- Provided text -
In response to your question, what I am saying is if you work towards being more secure, it is possible to pursue both one’s self-work and maintain contact at the same time if you want to attract back your ex.
Study after study has shown that in times of conflict secure individuals prioritize the well-being of the relationship over self-interest. They have enough confidence in themselves to know that the relationship’s interests at the same time. This is the option I offer. This what makes my advice different from the ‘no contact’ advice.
The approach you have chosen is to withdraw from contact to focus on your self-work, there is nothing wrong with that as long as you are aware that:
1) No contact is not going to suddenly turn you from a needy person to someone who’s not.
2) Your ex is not going to wait around waiting for you to “improve yourself”.
Your ex’s life goes on after a break-up. And even when you cut off all contact, they still go on with their lives. They may miss you and try to reach out to you, but if there is no response because you are doing ‘no contact’, they may assume you no longer want them in your life, or that you have moved on.

- Your goal -
From the provided text on no contact after a break-up, list everything that it says an ex "may" do or assume.

- Dataset content -
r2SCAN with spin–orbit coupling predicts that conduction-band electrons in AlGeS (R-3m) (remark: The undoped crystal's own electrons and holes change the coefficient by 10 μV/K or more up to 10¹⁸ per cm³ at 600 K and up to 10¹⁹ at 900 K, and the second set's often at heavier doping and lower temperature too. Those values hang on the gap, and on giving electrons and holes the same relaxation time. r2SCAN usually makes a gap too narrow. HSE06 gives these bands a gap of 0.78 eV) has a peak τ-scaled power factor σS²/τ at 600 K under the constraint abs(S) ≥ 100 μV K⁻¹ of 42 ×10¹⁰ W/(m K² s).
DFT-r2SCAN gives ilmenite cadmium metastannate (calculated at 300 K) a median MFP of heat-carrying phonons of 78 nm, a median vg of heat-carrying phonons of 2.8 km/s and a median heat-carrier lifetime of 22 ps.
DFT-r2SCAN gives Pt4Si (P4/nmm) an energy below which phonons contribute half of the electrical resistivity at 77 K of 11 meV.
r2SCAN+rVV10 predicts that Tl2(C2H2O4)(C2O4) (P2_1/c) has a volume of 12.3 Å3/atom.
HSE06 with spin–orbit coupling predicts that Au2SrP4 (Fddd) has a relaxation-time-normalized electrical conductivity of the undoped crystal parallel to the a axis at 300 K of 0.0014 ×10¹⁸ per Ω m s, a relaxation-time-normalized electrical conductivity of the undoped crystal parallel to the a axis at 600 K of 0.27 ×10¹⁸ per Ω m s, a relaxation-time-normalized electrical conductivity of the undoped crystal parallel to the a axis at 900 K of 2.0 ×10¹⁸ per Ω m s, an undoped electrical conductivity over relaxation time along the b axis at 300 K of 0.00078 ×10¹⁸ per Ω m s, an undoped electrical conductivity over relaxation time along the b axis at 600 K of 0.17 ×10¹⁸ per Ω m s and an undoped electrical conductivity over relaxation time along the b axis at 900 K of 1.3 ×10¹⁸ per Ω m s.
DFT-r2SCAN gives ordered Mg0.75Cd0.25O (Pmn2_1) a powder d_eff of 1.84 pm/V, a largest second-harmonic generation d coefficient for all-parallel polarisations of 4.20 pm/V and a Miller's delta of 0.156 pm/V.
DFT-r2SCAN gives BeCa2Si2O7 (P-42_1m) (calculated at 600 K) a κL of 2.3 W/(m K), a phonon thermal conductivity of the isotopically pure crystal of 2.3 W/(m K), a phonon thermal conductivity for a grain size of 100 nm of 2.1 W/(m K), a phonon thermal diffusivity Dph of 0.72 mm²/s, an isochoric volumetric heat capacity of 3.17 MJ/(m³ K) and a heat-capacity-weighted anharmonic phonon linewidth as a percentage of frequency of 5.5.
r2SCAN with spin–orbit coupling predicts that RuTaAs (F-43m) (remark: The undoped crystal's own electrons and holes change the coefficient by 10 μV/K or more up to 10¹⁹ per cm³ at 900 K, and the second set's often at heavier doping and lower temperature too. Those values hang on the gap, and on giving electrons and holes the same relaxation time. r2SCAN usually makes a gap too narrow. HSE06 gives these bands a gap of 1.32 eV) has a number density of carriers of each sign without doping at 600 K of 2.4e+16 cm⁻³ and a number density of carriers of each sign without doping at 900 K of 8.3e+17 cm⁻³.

- Answer section -
- Miss you
- Try to reach out to you
- Assume you no longer want them in their life, if there is no response because you are doing "no contact"
- Assume that you have moved on, if there is no response because you are doing "no contact"